__Your goal__.
In the blog entry on Xilinx's Extensible Processing Platform, why might this component family be very attractive for a certain class of embedded product? Answer in one to three sentences.

__Supplied text__.
Last week at the Embedded Systems Conference (ESC) held in San Jose, California, Xilinx disclosed additional information about its upcoming Extensible Processing Platform (EPP), which I previously discussed in a February 1 blog entry written just after RTECC (the Real Time Embedded Computing Conference, see Designing Low-Power Systems with FPGAs, Part 2). This past week at a press conference, Xilinx’s Senior VP of Worldwide Marketing and Business Development Vin Ratford again spoke of the upcoming processor-centric devices Xilinx plans to introduce next year, but this time he provided far more detail. As promised, the devices fuse features of a high-end microcontroller (hard-core implementations of a 32-bit processor, memory, and I/O) with an FPGA fabric. But wait, you say, haven’t both Xilinx and Altera (and other FPGA vendors) tried this before? Yes, they have, with uninspiring results. However, I submit that Xilinx’s EPP is substantially different and it stands a very good chance of capturing significant market share from microcontrollers and from discrete processors. It may also be very attractive to design teams considering the development of certain types of SOCs. Consequently, the Xilinx EPP family may well become the family of high-volume parts Xilinx wants to have in its product catalog. Ratford provided so much information in his ESC announcement that I’ll need multiple blog entries to cover it all. In this first entry, I’ll describe what Xilinx’s EPP is and I’ll cover some of the thinking behind the architecture; In the second entry, I’ll describe some case studies that illustrate why this component family might be very attractive for a certain class of embedded product—because it promises lower parts count, lower cost, and higher performance with lower power consumption. Please understand that Xilinx stopped short of announcing actual products. Ratford described an architecture that will be used to produce a product family with actual products starting to appear next year.
There are two major components to Xilinx’s EPP: a hard-wired, high-end, microcontroller-like block and a connected FPGA fabric based on Xilinx’s 28nm unified FPGA logic-cell design as shown in the diagram below.

__Given data__.

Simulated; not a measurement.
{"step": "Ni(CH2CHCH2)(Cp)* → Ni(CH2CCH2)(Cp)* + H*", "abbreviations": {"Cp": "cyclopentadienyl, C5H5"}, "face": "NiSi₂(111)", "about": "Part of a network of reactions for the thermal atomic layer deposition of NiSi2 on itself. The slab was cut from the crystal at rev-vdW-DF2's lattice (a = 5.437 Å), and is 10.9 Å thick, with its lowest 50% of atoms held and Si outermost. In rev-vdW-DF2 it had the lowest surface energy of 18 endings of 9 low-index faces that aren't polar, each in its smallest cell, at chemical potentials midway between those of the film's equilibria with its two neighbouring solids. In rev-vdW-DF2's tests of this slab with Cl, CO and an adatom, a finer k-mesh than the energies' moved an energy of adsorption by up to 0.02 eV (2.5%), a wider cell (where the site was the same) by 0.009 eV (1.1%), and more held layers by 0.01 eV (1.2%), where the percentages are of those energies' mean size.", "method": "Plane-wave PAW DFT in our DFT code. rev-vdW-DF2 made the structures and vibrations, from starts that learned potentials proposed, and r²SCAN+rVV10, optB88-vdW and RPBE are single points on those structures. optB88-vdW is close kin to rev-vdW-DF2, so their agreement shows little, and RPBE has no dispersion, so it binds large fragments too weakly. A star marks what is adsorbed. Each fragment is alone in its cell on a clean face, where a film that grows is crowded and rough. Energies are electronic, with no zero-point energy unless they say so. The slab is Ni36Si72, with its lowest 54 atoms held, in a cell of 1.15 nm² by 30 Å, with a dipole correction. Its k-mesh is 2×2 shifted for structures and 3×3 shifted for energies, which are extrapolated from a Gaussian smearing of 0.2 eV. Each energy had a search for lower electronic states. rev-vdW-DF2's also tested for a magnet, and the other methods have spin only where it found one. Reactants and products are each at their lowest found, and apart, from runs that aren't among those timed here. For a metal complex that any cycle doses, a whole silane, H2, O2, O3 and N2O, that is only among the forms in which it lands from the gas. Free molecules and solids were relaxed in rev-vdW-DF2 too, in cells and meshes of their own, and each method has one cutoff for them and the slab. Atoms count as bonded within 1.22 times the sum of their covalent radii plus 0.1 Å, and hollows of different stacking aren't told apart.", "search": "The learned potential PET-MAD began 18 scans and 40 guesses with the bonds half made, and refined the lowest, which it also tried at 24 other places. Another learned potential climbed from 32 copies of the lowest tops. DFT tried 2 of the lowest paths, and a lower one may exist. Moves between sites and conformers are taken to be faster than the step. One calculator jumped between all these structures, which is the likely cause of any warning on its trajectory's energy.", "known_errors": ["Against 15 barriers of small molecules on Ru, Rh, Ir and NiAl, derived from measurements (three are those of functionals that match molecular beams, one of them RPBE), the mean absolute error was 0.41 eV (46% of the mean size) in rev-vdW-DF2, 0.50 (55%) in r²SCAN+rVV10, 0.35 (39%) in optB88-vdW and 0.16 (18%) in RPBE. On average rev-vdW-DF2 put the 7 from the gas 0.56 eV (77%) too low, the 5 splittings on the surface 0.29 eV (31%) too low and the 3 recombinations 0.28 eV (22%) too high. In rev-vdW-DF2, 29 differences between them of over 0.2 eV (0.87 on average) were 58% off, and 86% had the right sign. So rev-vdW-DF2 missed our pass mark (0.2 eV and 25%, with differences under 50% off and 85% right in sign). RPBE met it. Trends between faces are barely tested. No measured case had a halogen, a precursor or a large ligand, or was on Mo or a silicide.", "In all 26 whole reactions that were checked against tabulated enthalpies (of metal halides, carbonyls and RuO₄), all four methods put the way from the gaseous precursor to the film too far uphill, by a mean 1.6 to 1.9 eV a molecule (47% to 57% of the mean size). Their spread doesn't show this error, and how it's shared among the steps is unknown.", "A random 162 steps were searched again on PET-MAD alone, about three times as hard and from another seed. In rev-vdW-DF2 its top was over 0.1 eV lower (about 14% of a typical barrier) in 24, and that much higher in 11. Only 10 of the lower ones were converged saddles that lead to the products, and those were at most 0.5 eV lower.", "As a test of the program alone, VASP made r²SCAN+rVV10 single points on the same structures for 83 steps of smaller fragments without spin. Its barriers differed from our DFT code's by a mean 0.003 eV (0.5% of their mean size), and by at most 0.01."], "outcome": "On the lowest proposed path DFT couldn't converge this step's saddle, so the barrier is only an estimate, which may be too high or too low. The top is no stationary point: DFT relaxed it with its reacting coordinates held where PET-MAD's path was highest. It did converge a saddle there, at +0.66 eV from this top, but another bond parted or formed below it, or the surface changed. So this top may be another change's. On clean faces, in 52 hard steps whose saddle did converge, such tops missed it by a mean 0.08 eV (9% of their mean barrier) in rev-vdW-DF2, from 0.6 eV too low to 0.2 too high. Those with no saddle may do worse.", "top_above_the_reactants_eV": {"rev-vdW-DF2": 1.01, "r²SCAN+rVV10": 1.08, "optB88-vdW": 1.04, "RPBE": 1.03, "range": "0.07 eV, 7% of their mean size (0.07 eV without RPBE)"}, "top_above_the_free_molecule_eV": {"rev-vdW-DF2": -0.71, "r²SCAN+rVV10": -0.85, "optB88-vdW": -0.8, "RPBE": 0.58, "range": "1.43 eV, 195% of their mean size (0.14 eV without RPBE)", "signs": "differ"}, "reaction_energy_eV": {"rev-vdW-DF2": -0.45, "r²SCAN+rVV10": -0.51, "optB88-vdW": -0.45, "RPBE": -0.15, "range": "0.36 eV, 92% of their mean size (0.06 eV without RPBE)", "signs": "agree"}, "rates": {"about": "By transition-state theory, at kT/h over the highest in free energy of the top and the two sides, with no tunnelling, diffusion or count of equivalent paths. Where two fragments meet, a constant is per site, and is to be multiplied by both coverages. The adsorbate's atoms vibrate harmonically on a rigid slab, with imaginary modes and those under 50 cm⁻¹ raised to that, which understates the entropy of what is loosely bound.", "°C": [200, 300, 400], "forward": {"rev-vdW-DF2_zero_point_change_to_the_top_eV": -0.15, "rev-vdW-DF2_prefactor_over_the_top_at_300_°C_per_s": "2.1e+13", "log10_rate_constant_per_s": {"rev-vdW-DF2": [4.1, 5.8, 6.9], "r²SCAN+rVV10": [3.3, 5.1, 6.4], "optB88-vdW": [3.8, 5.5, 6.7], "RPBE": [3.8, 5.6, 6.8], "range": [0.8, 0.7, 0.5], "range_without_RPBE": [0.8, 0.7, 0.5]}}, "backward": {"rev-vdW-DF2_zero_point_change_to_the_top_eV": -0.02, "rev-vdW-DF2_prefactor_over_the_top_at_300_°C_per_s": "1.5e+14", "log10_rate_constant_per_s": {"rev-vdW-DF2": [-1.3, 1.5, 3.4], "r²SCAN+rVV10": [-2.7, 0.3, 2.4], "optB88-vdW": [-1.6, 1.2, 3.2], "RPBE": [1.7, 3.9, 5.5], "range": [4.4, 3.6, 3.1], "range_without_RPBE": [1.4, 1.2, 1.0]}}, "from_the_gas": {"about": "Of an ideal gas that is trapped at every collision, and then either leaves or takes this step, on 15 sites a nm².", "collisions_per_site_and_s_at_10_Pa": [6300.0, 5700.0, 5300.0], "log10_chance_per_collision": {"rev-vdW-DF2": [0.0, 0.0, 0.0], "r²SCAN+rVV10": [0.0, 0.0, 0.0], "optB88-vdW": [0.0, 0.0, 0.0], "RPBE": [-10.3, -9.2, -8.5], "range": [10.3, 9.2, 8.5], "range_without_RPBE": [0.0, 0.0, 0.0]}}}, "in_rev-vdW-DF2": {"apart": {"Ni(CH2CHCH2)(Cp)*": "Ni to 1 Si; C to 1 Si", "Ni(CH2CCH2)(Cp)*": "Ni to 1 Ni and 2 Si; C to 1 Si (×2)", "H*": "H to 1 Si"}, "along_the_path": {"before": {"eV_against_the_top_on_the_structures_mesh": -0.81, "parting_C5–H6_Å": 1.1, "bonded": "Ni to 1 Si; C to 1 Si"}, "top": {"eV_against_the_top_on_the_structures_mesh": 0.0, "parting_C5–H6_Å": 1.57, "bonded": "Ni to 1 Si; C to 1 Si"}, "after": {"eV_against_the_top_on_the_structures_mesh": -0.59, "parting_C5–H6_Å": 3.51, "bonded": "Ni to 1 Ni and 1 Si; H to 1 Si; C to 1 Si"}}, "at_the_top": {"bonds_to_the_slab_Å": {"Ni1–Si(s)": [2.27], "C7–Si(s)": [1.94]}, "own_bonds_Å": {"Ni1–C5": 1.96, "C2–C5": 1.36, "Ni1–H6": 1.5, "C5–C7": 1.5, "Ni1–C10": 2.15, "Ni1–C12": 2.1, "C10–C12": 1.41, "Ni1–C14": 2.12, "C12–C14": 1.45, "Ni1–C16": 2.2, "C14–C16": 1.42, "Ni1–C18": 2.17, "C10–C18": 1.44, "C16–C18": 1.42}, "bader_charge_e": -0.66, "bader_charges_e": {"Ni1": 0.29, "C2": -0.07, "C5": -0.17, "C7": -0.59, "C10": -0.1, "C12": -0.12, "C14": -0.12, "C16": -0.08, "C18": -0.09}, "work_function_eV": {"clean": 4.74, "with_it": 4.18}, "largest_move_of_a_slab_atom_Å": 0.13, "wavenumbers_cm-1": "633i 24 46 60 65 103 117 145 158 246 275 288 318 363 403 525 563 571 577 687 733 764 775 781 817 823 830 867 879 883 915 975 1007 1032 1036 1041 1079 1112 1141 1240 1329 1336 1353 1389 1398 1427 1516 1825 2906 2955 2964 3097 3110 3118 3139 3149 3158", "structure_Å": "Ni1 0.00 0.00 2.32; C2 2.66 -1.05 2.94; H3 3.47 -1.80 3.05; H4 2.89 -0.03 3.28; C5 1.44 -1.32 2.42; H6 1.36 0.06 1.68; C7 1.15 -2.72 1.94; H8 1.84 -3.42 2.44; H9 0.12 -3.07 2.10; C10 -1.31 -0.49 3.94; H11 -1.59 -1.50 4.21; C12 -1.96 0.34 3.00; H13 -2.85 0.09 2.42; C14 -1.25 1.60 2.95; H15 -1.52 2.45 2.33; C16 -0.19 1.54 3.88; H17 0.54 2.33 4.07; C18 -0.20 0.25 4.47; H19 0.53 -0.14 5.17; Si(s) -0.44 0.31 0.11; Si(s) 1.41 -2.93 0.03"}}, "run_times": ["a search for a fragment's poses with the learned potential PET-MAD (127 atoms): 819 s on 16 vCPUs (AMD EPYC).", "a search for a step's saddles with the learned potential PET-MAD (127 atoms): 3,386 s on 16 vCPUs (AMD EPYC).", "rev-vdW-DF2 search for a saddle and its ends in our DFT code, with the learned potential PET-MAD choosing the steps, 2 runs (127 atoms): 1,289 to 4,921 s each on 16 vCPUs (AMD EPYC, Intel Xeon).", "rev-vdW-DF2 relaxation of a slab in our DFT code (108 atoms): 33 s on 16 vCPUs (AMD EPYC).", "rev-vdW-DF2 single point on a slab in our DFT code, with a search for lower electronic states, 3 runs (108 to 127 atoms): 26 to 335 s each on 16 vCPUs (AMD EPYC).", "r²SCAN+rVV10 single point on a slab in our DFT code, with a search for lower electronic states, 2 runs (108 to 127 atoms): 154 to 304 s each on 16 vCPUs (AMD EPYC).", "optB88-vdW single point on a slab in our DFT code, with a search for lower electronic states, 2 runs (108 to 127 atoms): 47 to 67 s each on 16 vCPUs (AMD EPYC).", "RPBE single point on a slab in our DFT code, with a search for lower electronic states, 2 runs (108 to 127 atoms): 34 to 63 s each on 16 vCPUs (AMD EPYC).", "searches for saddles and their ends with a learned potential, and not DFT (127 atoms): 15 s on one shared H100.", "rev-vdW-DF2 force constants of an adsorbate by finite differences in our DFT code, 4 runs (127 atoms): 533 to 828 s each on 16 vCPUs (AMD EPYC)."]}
---
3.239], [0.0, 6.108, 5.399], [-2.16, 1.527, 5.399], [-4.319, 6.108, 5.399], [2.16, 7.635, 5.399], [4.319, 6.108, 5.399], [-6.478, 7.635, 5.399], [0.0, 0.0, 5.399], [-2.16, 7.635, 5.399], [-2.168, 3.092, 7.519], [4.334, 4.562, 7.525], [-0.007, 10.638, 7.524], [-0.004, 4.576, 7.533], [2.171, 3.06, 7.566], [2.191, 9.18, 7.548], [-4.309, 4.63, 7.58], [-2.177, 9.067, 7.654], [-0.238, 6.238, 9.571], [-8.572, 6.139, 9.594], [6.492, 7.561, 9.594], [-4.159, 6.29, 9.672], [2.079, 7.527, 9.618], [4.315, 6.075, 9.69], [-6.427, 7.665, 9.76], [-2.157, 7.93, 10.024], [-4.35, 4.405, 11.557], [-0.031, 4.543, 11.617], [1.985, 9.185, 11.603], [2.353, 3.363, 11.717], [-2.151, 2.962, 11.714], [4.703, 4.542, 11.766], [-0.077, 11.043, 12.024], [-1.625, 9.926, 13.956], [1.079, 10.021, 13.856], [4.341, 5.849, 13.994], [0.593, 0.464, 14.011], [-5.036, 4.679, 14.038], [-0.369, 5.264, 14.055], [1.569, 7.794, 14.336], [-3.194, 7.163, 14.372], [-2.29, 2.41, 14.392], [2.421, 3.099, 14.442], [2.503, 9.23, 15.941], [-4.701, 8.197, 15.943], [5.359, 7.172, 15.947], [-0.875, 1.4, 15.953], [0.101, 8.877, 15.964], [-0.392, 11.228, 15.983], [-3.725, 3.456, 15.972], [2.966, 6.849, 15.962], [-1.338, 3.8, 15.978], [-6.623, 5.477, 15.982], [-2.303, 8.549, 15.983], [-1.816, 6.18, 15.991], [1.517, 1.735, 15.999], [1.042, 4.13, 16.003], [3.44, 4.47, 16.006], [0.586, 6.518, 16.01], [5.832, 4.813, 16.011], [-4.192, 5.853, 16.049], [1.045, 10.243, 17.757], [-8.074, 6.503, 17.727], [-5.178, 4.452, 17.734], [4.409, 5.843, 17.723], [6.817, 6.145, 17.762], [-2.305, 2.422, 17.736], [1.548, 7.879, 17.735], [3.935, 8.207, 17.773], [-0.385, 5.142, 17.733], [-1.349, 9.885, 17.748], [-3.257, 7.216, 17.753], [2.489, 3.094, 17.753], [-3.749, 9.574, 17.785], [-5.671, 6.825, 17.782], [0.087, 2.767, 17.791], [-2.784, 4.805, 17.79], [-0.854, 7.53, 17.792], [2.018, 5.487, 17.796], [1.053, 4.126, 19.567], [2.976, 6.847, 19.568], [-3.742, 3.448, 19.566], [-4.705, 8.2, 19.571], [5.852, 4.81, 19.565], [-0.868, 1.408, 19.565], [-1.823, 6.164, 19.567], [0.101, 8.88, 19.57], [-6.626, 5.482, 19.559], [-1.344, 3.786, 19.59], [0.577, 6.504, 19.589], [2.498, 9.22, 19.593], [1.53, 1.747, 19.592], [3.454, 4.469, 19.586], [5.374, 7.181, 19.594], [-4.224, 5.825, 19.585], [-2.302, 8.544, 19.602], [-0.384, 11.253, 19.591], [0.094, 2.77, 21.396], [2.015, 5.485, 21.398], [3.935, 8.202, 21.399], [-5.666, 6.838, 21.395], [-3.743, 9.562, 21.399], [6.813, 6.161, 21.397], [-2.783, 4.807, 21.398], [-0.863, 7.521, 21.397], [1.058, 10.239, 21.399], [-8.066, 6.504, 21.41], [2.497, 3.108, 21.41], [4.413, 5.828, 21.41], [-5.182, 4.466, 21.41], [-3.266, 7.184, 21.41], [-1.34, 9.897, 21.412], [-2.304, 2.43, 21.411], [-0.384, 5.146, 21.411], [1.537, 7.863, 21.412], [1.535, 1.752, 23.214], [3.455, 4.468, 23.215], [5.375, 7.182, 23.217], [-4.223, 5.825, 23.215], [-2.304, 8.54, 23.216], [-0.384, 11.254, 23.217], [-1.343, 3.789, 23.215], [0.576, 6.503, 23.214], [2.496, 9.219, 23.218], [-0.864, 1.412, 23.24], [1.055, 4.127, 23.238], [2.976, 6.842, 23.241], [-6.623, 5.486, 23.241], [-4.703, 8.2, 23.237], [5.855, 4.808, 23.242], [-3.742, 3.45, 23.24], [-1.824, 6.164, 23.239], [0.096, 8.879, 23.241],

__Result__.
The component family might be very attractive for a certain class of embedded product because it promises a lower parts count, lower cost, and higher performance with lower power consumption.